While walking down a lane I saw a family consoling their son saying “why are you crying, don’t behave like a girl”. A five years old boy lost his favourite toy and the first thing he did was, he went to his mother and cried. His first natural response was “crying”. What do you think would have been his mother’s reply? A very simple reply, reply that we all may have thought of while reading that statement “boys don’t cry”. A five years old who has just started learning what are emotions and how to express loss, he is being taught that crying is not for boys. Why do we say crying is not for boys? Why do we have to associate gender to an emotion which is our very first reaction when we step in the world. For the longest time I was not able to cry because according to society it is wrong, it made me look weak. People laughed at me when I cried because apparently when people cry it is perceived to be funny.

We say crying is for weak people. While growing up men are taught not to cry and to find other emotions to deal with their issues. What we don’t realize is crying does not make us feeble it helps us to build a better coping mechanism. There are many ways of addressing how one feels and one of the ways is showing it through tears. When a person cries it shows that they are in touch with their emotions. When men are taught not to cry, they come up with different coping mechanism. Some find positive ways to deal with it and some go to more negative side of emotions.
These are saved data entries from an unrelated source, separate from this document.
DFT results

At the r2SCAN level, CdGa2 (I41/amd) shows a mean atomic volume of 20 Å^3/atom.
At the PBEsol+D3(BJ)+U level, Cd5ZnO6 (No. 115) shows a mean atomic volume of 18 Å^3/atom.
At the r2SCAN level, IrSnTe4 (No. 12) (+3% [001] uniaxial strain) shows a mean atomic volume of 29 Å^3/atom.
According to optB88-vdW, Sr2Ir3Ge (No. 166) has a mean atomic volume of 20 Å^3/atom.
According to r2SCAN, Cd4ZnSTe4 (Cm) has a mean atomic volume of 32 Å^3/atom.
At the SG4 level, Mg5PdZn (P4/mmm) shows a mean atomic volume of 20 Å^3/atom.
At the HISS level, NiAgIn4 (No. 123) (at p = 6 GPa) shows a mean atomic volume of 20 Å^3/atom.
According to TM, Ga3B3As4Sb2 (No. 156) has a mean atomic volume of 19 Å^3/atom.
At the revM06 level, YRhH6 (No. 166) shows a mean atomic volume of 8 Å^3/atom.
At the rVV10 level, NbMo2Se2Te4 (No. 156) (-4.5% (0001) biaxial strain) shows a mean atomic volume of 24 Å^3/atom.
At the r2SCAN level, Ga2S2Se (No. 9) (-1% (001) biaxial strain) shows a mean atomic volume of 23 Å^3/atom.
According to HISS, Pd2AgAs (Fm-3m) has a mean atomic volume of 16 Å^3/atom.
According to HSE06, Co5AlIn2 (No. 139) (remark: doubtful) has a mean atomic volume of 15 Å^3/atom.
According to mBEEF, BaZrN2 (No. 122) has a mean atomic volume of 19 Å^3/atom.
At the PBEsol level, PdAl4Si (P4/mmm) shows a mean atomic volume of 17 Å^3/atom.
According to HISS, Ge3Sn3C2 (No. 25) has a mean atomic volume of 20 Å^3/atom.
At the HSE06 level, Sr2Ca4TeSe5 (No. 5) shows a mean atomic volume of 29 Å^3/atom.
At the optB88-vdW level, MgTiRhAl (F-43m) shows a mean atomic volume of 15 Å^3/atom.
At the SCAN level, Hf2GaN (No. 160) (at p = 10 GPa) shows a mean atomic volume of 14 Å^3/atom.
At the HSE06 level, SnSi3Ge6 (Cm) (at 2 GPa) shows a mean atomic volume of 22 Å^3/atom.
According to PET-MAD-S 1.6 (machine-learned potential), SiC (No. 8) has a mean atomic volume of 11 Å^3/atom. In the lab, SiC (R3m) shows a volume of 10.33 Å³/atom (diffraction).
According to r²SCAN+rVV10, TiCr2CN2 (No. 156) has a mean atomic volume of 9 Å^3/atom.
At the MACE-MPA-0 (machine-learned potential) level, YSc2InN4 (No. 123) (+1% (001) biaxial strain) shows a mean atomic volume of 13 Å^3/atom.
According to rVV10, Sb5AsP6 (No. 157) has a mean atomic volume of 28 Å^3/atom.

Computed values

r2SCAN+U predicts that Ca1 Co1 F6 Sr1 in P-31c (remark: without LO-TO splitting) has a highest-frequency Γ mode without LO–TO splitting of 458 cm⁻¹.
At the GGA-PBEsol level, Ga-site Be (Be_Ga) (next to 3 As and 1 P) in ordered In0.25Ga0.75P0.25As0.75 in Pmm2 (substituted fraction x = 1/12) (remark: doubtful) shows a ΔE_sub of 0.61 eV.
According to SevenNet-0 (machine-learned potential), HfSnGe2O8 (100) in Cmmm (t_film = 9.7 Å) has an E_surf of 0.96 J/m2.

Calculated properties

Al2 La1 O6 Sc1 (space group R32)
functional: GGA-PBE
mean electron effective mass: 2.15 m_e

Ge1 Hf1 O4 (space group P-6m2)
functional: r²SCAN
mean electron effective mass: 0.68 m_e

{"compound": "ZrCo5", "space_group": "P6/mmm", "method": "HSEsol", "computed bandgap [eV]": 0.00}
{"compound": "NbWZr2S8", "space_group": "No. 156", "method": "r²SCAN+D3(BJ)-ATM", "electronic density of states near the Fermi level (within about 0.4 eV) [states/eV per atom]": 0.326}
{"compound": "1T-NbTe2", "space_group": "No. 164", "method": "OFR2", "electronic density of states near the Fermi level (within about 0.2 eV) [states/eV per atom]": 0.667, "average Fermi velocity [10⁵ m/s]": 4.291}
{"compound": "Au5In", "space_group": "No. 123", "method": "PET-OMat-S (machine-learned potential)", "volume per atom [Å³/atom]": 19.0}
{"compound": "ScPt2Cd", "space_group": "No. 123", "system": "P = 20 GPa", "method": "TM", "volume per atom [Å³/atom]": 15.5}
{"compound": "C4H5N3O5", "space_group": "No. 2", "system": "-3.6% isotropic strain within the (001) plane", "method": "SOGGA", "remark": "doubtful", "orientationally averaged effective hole mass (harmonic average) [m_e]": 5.797}
{"compound": "NbAu4", "space_group": "No. 139", "method": "DFT (r2SCAN)", "ΔH_f [eV atom⁻¹]": -0.10}
{"compound": "YAlGaN3", "space_group": "Imm2", "system": "on the lattice of YScGaN3", "method": "WC", "computed bandgap [eV]": 0.92}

Calculated properties

At the r²SCAN level, BiBa3Sb2O9 (P-3m1) shows an electrons per atom (filled shells, Sb 5s) of 0.9, a band centre from the Fermi level (filled shells, Sb 5s) of -9.01 eV, an electrons per atom (filled shells, Sb 5p) of 1.1, a band centre from the Fermi level (filled shells, Sb 5p) of -6.93 eV, an electrons per atom (filled shells, O 2p) of 5.1 and a band centre from the Fermi level (filled shells, O 2p) of -4.72 eV. At the r²SCAN level, Zn2AgTi (Fm-3m) shows an electrons per atom (filled shells, Ti 3d) of 3.4, a band centre from the Fermi level (filled shells, Ti 3d) of -1.61 eV, an electrons per atom (filled shells, Ag 4d) of 9.8, a band centre from the Fermi level (filled shells, Ag 4d) of -5.50 eV, an electrons per atom (filled shells, Zn 3d) of 9.9 and a band centre from the Fermi level (filled shells, Zn 3d) of -7.77 eV. At the r2SCAN+rVV10 level, H7IO10S (P-1) shows an electrons per atom (filled shells, O 2p) of 4.9 and a band centre from the valence band top (filled shells, O 2p) of -2.86 eV. According to r2SCAN+U+rVV10, Ni(UO2)2(AsO4)2·12H2O (P-1) has an electrons per atom (filled shells, H 1s) of 0.4, a band centre from the valence band top (filled shells, H 1s) of -6.69 eV, an electrons per atom (filled shells, As 4s) of 0.5, a band centre from the valence band top (filled shells, As 4s) of -8.61 eV, an electrons per atom (filled shells, As 4p) of 1.1 and a band centre from the valence band top (filled shells, As 4p) of -5.03 eV. At the r²SCAN level, Ga3RuZr2 (P63/mmc) shows an electrons per atom (filled shells, Ga 4p) of 2.3 and a band centre from the Fermi level (filled shells, Ga 4p) of -3.70 eV. According to r2SCAN+rVV10, C14H20Co3N22O10 (P-1) has an electrons per atom (filled shells, Co 3d) of 7.2, a band centre from the valence band top (filled shells, Co 3d) of -1.89 eV, an electrons per atom (filled shells, C 2p) of 2.3, a band centre from the valence band top (filled shells, C 2p) of -6.77 eV, an electrons per atom (filled shells, O 2p) of 4.7 and a band centre from the valence band top (filled shells, O 2p) of -4.61 eV. According to r²SCAN, Ag3Zn3Ga2 (C2/m) has an electrons per atom (filled shells, Ga 4p) of 2.7 and a band centre from the Fermi level (filled shells, Ga 4p) of -3.87 eV. At the r2SCAN+U+rVV10 level, MnSb2F8 (C2/m) shows an electrons per atom (filled shells, Mn 3d) of 5.1, a band centre from the valence band top (filled shells, Mn 3d) of -1.72 eV, an electrons per atom (filled shells, Sb 5s) of 1.7, a band centre from the valence band top (filled shells, Sb 5s) of -5.88 eV, an electrons per atom (filled shells, Sb 5p) of 1.1 and a band centre from the valence band top (filled shells, Sb 5p) of -4.89 eV.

Most men when do not find a healthy vent out system they resort to aggression.

It is an established fact that crying helps in releasing stress and people tend to feel better after crying. When we tell a person, specifically a boy not to cry we are taking away their right to experience one of the most important emotions. When a person is raised in a manner where he is void of a particular coping mechanism then he will be prey to more violent coping mechanism. When parents see their boy crying, they say don’t be a girl. That boy by crying was letting go of pent up anger or may be frustration. When parents take away his right to cry he will be forced to go towards something violent in order to let go of this feeling of anger. Instead of dealing it with positive emotion he will start throwing things and breaking them. Parents will be angry and would look down on this behaviour but still by the time parents realize their child would have already developed negative coping mechanism.

A person boasting “I have not cried in years” is not something to be proud of. We need to acknowledge that crying is an emotion which is psychologically produced in a body and blocking this emotion leads to mental health issues. Crying is not only a way to release stress but it also shows that a person is able to address his emotions. A person who is able to cry is actually a strong person which is perceived to be as contrary by others.

Crying is not a gender based emotion. Tears do not say that, “I will not drop down your eyes because you are a man, men don’t cry”. Let us face the fact that crying is for all and it is a much better way of dealing with issues rather than shouting on people around or breaking things. Let’s us not say man up when people cry, let us give them their space to cry in peace and move on over any loss. Crying does not make us fragile, it is the first step in grieving process.